WHAT THE TASK REQUIRES
Use the inductor element text to answer these:
(a) From what viewpoint does FIG. 2 show the inductor element 10?
(b) Which three parts does the connecting portion 22 include?
(c) Which four examples are given for the material of the conductor 20?

PAGE EXCERPT
FIG. 2 is a perspective view of the inductor element 10 as seen from diagonally below. The first mounting portion 24 and the second mounting portion 26 are exposed from the core 40 on a Z-axis negative direction side which is one side of the second direction. The first mounting portion 24 and the second mounting portion 26 are disposed apart from each other at a predetermined interval in the third direction. Incidentally, the inductor element 10 will be described based on the assumption that a direction where the first core portion 40a and the second core portion 40b face each other is the first direction (X-axis direction), an upward and downward direction orthogonal to the first direction and perpendicular to a mounting surface is the second direction (Z-axis direction), and a direction orthogonal to the first direction and the second direction is the third direction (Y-axis direction).
As illustrated in FIG. 3 that is a front view, the inductor element 10 is used in a state where the first mounting portion 24 and the second mounting portion 26 are mounted on a mounting substrate while taking a posture to face a land (unillustrated). The size (outer dimensions) of the inductor element 10 is not particularly limited and may be, for example, 3 to 20 mm in the X-axis direction, 3 to 20 mm in the Y-axis direction, and 3 to 20 mm in the Z-axis direction.
As illustrated in FIG. 1, except the first mounting portion 24 and the second mounting portion 26 that are exposed below the inductor element 10, the conductor 20 is accommodated inside the core 40. Namely, as illustrated in FIG. 5, the connecting portion 22 that connects the first mounting portion 24 and the second mounting portion 26 is accommodated inside the core 40.
As illustrated in FIG. 5, the connecting portion 22 includes a first connecting portion 22a, a second connecting portion 22b, and a third connecting portion 22c. The first connecting portion 22a has a plate shape extending from the first mounting portion 24 in the second direction (Z-axis direction), and the second connecting portion 22b has a plate shape extending from the second mounting portion 26 in the second direction (Z-axis direction). The third connecting portion 22c connects the first connecting portion 22a and the second connecting portion 22b on the other side of the second direction (Z-axis positive direction side) along the third direction (Y-axis direction).
The connecting portion 22 has a U shape that opens downward (Z-axis negative direction side), and the third connecting portion 22c is disposed on the same plane as the first connecting portion 22a and the second connecting portion 22b. Examples of the material of the conductor 20 including the first mounting portion 24, the second mounting portion 26, and the connecting portion 22 include good conductors of metals such as copper, copper alloys, silver, and nickel; however, the material is not particularly limited as long as the material is conductive. The conductor 20 is formed, for example, by machining a metal plate material. However, the method for forming the conductor 20 is not limited thereto.

DATASET CONTENT
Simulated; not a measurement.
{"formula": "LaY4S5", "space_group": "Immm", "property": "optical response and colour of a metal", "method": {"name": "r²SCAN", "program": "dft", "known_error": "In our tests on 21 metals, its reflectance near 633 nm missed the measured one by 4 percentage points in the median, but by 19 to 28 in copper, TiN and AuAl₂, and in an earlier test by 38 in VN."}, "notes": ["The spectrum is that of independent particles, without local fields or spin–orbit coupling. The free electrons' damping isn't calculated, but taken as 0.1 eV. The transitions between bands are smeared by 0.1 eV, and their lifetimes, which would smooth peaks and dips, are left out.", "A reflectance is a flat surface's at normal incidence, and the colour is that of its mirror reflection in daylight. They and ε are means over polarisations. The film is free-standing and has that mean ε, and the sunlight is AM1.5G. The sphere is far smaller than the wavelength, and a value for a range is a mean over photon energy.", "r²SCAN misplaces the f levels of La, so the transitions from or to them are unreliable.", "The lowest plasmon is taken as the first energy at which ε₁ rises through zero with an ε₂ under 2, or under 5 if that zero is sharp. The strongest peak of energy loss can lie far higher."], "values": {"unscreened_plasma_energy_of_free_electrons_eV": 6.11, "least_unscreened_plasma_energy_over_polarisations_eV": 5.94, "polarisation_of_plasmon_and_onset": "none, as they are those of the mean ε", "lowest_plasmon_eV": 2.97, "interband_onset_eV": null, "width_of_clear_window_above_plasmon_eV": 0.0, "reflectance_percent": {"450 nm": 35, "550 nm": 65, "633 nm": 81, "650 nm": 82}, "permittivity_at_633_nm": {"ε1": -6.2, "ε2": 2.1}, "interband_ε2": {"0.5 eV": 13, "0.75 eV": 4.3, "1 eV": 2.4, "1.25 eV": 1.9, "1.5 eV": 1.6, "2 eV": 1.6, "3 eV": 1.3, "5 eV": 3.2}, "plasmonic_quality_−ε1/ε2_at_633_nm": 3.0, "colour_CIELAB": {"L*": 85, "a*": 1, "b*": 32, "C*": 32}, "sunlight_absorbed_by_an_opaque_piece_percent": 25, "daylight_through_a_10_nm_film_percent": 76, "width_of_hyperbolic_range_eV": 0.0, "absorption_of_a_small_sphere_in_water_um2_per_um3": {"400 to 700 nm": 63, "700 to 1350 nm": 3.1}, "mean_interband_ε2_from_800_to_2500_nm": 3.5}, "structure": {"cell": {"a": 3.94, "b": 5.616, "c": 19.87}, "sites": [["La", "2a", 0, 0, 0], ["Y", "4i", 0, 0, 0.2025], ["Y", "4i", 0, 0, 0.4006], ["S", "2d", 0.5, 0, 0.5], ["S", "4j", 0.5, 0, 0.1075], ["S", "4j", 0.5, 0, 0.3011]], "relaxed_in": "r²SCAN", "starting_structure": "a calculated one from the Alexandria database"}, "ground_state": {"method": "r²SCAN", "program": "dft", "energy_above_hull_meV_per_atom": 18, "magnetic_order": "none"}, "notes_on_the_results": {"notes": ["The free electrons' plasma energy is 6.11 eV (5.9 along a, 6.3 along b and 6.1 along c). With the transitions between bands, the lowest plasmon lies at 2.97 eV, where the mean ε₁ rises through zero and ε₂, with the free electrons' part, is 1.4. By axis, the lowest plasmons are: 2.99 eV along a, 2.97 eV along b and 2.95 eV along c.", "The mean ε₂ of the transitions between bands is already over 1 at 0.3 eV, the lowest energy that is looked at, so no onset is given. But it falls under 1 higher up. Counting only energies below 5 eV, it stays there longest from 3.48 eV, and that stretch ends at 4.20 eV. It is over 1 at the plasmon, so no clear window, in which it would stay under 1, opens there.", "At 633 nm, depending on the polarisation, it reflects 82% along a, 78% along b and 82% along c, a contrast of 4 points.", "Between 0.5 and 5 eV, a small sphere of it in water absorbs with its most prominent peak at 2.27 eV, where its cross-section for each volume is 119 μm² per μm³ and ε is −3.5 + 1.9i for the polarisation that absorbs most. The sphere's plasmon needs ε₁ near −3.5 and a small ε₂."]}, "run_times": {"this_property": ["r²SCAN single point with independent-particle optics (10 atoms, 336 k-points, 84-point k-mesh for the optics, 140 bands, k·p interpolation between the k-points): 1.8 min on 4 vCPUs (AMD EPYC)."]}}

RESPONSE FOR THIS EXERCISE
(a) From diagonally below, in a perspective view.
(b) A first connecting portion 22a, a second connecting portion 22b, and a third connecting portion 22c.
(c) Copper, copper alloys, silver, and nickel.